→ Task details:
From the entries, copy each line that includes "axis".

=== Begin Enclosure ===

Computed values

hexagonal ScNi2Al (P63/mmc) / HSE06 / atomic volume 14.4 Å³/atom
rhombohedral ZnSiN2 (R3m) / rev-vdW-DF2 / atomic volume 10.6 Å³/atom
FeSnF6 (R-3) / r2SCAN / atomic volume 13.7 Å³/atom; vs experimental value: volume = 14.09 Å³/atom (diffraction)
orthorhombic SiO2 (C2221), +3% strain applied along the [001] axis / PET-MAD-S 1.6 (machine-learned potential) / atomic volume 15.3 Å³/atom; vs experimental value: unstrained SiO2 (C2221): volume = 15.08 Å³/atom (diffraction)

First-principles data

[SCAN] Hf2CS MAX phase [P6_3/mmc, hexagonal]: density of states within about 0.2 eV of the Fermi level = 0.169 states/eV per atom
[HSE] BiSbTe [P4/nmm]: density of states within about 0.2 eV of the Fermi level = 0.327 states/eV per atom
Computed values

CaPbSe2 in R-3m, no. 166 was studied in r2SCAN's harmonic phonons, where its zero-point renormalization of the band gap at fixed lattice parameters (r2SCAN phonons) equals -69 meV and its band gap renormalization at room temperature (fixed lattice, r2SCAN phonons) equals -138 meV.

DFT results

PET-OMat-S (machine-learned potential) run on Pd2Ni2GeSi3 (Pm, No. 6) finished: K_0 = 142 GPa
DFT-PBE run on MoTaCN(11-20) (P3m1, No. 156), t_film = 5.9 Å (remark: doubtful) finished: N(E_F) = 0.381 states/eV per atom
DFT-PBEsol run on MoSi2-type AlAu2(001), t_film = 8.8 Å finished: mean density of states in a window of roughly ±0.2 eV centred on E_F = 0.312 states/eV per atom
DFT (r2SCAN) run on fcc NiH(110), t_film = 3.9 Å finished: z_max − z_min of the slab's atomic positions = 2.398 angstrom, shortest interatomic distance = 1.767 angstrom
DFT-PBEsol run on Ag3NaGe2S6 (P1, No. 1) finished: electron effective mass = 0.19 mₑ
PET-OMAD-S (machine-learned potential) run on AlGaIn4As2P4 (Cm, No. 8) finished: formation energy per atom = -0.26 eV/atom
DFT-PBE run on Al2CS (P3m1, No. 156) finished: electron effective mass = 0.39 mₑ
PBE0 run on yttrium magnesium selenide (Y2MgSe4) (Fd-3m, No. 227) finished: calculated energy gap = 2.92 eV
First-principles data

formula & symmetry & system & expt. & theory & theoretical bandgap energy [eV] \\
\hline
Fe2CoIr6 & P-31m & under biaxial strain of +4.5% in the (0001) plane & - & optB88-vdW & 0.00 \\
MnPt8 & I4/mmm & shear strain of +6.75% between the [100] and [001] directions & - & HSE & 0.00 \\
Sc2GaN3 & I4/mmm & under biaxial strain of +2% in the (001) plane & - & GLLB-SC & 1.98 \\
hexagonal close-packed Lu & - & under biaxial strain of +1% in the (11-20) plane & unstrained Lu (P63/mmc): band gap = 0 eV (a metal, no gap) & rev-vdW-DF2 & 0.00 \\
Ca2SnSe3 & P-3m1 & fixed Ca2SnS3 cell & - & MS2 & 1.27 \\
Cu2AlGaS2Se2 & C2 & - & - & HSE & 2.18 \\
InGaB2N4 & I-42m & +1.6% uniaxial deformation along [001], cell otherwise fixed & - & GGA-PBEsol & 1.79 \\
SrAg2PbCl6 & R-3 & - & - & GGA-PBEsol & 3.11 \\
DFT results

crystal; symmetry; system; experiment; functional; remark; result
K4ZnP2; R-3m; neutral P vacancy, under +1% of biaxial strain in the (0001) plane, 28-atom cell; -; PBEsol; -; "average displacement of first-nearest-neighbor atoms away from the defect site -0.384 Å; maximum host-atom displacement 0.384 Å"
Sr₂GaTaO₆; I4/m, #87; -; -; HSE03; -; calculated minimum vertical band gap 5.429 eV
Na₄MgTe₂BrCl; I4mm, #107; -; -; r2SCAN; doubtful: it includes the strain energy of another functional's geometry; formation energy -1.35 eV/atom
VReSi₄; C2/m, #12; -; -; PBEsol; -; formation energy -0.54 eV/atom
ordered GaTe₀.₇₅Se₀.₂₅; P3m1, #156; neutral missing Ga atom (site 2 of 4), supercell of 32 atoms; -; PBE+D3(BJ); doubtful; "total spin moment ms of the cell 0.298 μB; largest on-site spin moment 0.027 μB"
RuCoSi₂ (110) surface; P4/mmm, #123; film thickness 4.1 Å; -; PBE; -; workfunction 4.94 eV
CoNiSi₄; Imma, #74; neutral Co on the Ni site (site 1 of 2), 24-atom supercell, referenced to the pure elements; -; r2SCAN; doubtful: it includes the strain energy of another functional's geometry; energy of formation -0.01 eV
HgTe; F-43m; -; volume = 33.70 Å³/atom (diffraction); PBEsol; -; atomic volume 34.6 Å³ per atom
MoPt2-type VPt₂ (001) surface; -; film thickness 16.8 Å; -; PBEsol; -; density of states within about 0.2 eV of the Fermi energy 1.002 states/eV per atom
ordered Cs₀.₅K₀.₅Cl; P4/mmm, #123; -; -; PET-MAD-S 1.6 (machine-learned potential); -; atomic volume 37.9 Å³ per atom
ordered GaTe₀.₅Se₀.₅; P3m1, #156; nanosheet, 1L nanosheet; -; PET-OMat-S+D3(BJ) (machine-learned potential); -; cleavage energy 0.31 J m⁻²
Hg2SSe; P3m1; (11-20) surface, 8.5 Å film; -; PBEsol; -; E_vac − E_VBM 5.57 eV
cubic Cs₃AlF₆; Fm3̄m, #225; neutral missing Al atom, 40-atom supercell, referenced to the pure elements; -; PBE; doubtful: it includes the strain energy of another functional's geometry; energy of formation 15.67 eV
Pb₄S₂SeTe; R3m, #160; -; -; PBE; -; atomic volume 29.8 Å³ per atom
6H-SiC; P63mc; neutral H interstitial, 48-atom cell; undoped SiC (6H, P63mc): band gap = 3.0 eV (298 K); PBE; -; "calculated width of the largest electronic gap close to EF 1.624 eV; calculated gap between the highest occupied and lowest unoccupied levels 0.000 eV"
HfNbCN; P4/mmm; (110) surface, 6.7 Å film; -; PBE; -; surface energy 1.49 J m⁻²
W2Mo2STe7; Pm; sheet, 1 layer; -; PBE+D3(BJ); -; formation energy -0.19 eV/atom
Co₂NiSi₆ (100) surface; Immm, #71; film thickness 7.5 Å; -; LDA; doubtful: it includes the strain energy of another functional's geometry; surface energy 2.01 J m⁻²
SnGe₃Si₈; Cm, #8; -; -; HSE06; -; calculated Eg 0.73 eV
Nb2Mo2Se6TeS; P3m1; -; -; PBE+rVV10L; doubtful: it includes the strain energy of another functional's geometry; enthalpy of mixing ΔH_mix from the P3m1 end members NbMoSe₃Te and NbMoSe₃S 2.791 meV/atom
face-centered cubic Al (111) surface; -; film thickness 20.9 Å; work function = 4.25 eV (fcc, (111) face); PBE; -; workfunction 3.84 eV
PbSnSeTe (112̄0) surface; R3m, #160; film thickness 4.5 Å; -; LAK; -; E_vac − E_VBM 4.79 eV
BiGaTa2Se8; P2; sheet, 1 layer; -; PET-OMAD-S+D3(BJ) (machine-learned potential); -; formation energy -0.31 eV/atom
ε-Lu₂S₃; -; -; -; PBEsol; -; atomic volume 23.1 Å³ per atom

=== End Enclosure ===
=== Begin Enclosure ===

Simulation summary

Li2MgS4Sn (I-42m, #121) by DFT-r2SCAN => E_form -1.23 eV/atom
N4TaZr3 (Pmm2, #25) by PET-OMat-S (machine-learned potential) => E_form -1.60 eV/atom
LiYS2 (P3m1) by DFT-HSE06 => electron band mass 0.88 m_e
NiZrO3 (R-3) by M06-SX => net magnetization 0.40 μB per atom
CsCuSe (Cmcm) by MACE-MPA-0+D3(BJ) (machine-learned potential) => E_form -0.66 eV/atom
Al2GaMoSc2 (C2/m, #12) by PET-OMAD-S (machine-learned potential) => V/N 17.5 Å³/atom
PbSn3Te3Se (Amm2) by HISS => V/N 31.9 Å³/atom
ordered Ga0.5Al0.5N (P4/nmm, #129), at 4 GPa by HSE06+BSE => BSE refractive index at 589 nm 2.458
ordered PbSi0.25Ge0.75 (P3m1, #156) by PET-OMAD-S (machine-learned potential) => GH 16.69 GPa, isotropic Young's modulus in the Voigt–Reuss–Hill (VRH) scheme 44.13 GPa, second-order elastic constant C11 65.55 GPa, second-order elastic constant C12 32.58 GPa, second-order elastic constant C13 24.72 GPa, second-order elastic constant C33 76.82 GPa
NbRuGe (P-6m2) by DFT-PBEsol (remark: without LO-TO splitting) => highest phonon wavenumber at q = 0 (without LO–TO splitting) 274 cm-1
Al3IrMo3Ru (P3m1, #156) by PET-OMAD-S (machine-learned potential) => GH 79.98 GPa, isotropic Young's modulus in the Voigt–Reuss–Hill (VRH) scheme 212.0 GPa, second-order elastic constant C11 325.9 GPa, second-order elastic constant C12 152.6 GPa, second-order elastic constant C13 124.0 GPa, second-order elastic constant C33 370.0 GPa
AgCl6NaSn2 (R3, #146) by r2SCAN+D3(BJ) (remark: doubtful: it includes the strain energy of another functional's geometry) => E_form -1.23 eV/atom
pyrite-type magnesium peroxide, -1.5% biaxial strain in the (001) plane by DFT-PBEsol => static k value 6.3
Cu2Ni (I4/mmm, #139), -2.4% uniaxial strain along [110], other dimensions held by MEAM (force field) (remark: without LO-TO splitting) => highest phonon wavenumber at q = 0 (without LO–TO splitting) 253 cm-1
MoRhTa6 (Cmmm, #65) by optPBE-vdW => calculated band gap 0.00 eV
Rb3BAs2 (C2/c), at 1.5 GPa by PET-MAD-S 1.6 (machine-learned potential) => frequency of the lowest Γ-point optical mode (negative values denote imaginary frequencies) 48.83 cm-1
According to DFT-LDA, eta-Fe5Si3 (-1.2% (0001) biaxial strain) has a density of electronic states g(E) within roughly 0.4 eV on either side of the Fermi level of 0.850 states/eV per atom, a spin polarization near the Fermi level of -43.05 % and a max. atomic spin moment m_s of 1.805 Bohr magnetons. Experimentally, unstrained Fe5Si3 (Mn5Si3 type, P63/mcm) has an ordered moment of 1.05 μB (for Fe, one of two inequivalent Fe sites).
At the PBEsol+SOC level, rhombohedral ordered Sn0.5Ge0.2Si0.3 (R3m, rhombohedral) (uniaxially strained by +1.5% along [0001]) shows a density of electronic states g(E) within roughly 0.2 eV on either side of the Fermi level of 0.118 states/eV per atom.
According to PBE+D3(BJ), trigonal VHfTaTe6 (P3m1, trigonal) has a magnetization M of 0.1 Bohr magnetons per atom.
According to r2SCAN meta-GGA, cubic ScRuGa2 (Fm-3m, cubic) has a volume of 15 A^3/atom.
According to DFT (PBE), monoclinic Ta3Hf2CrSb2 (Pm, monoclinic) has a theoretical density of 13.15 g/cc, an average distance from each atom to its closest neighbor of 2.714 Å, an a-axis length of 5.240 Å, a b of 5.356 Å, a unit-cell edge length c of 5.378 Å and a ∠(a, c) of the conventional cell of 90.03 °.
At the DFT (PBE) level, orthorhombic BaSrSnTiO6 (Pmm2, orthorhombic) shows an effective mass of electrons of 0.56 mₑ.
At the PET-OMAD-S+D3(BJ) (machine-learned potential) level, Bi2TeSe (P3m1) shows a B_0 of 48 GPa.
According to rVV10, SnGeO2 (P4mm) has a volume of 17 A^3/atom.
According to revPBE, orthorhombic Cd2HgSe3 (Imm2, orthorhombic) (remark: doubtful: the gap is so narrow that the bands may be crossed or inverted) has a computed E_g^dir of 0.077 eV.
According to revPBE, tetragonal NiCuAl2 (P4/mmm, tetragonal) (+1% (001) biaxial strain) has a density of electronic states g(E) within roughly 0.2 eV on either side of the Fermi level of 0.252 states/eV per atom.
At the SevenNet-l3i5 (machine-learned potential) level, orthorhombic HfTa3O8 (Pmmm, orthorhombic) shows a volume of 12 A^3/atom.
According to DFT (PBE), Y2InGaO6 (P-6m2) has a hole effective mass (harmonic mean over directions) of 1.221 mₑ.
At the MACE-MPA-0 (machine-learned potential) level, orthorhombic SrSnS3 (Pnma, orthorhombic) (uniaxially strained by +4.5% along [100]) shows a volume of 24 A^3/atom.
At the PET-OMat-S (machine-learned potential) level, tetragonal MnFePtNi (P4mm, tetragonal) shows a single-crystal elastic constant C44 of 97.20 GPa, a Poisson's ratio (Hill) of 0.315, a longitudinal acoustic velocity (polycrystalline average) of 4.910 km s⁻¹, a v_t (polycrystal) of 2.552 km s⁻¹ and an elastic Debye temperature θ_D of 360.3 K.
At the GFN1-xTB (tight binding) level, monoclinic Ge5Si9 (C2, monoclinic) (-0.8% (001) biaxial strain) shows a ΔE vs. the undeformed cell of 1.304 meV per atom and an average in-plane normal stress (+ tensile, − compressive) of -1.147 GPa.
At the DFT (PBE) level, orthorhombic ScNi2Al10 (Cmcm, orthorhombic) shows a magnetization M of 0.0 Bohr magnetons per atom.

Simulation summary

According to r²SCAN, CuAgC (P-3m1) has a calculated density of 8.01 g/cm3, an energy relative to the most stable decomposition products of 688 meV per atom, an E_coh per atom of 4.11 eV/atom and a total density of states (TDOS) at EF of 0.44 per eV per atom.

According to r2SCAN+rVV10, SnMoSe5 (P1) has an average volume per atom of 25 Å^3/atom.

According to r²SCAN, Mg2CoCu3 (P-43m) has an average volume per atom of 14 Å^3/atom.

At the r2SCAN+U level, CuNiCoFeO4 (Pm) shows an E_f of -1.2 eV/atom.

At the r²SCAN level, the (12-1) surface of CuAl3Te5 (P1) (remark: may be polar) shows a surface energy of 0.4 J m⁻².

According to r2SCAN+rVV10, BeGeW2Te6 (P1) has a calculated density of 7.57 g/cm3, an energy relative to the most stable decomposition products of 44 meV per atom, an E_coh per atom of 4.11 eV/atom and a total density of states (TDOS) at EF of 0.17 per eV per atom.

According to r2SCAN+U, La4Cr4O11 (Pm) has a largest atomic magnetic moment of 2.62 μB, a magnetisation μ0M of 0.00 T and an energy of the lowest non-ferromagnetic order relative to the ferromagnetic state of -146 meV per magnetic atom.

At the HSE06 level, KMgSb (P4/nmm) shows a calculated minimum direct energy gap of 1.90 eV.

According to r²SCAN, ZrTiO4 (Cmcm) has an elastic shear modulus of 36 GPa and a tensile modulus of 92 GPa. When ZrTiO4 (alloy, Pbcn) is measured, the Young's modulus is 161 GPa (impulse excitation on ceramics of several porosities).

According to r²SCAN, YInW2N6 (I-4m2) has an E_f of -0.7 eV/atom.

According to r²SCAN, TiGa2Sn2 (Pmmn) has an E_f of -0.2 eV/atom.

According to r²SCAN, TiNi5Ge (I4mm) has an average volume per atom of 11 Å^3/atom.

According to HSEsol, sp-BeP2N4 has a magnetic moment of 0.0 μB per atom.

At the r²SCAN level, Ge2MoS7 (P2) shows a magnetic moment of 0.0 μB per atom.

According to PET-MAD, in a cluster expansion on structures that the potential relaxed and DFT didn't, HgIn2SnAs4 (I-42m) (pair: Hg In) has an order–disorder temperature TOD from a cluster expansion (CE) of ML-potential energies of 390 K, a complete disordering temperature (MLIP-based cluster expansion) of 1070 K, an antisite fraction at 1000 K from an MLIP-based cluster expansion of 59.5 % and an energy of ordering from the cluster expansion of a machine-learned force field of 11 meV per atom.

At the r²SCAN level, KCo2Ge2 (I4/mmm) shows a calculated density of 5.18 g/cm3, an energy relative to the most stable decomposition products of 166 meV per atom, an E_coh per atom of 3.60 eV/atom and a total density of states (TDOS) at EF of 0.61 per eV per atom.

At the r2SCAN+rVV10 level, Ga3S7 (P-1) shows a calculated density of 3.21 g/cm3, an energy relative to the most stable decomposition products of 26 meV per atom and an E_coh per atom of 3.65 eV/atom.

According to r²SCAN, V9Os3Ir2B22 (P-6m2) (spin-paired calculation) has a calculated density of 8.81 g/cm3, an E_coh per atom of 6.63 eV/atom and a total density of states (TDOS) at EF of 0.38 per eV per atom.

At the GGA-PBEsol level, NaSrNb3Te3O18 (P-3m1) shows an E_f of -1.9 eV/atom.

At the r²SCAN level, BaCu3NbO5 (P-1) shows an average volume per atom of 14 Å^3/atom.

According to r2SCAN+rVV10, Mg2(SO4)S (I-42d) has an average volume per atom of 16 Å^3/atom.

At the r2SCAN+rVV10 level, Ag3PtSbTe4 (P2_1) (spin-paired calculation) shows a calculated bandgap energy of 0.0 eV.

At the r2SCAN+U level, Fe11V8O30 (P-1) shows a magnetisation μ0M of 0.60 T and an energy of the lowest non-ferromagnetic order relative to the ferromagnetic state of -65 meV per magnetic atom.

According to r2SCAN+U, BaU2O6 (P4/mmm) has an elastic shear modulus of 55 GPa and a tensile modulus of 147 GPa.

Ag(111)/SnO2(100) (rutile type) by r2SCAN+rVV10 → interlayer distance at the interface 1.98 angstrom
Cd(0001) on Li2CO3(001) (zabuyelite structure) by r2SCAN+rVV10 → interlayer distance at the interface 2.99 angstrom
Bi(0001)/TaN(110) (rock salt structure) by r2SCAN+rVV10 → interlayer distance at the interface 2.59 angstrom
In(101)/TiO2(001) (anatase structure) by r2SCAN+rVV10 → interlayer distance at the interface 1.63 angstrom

=== End Enclosure ===

→ Answer section:
orthorhombic SiO2 (C2221), +3% strain applied along the [001] axis / PET-MAD-S 1.6 (machine-learned potential) / atomic volume 15.3 Å³/atom; vs experimental value: unstrained SiO2 (C2221): volume = 15.08 Å³/atom (diffraction)
According to DFT (PBE), monoclinic Ta3Hf2CrSb2 (Pm, monoclinic) has a theoretical density of 13.15 g/cc, an average distance from each atom to its closest neighbor of 2.714 Å, an a-axis length of 5.240 Å, a b of 5.356 Å, a unit-cell edge length c of 5.378 Å and a ∠(a, c) of the conventional cell of 90.03 °.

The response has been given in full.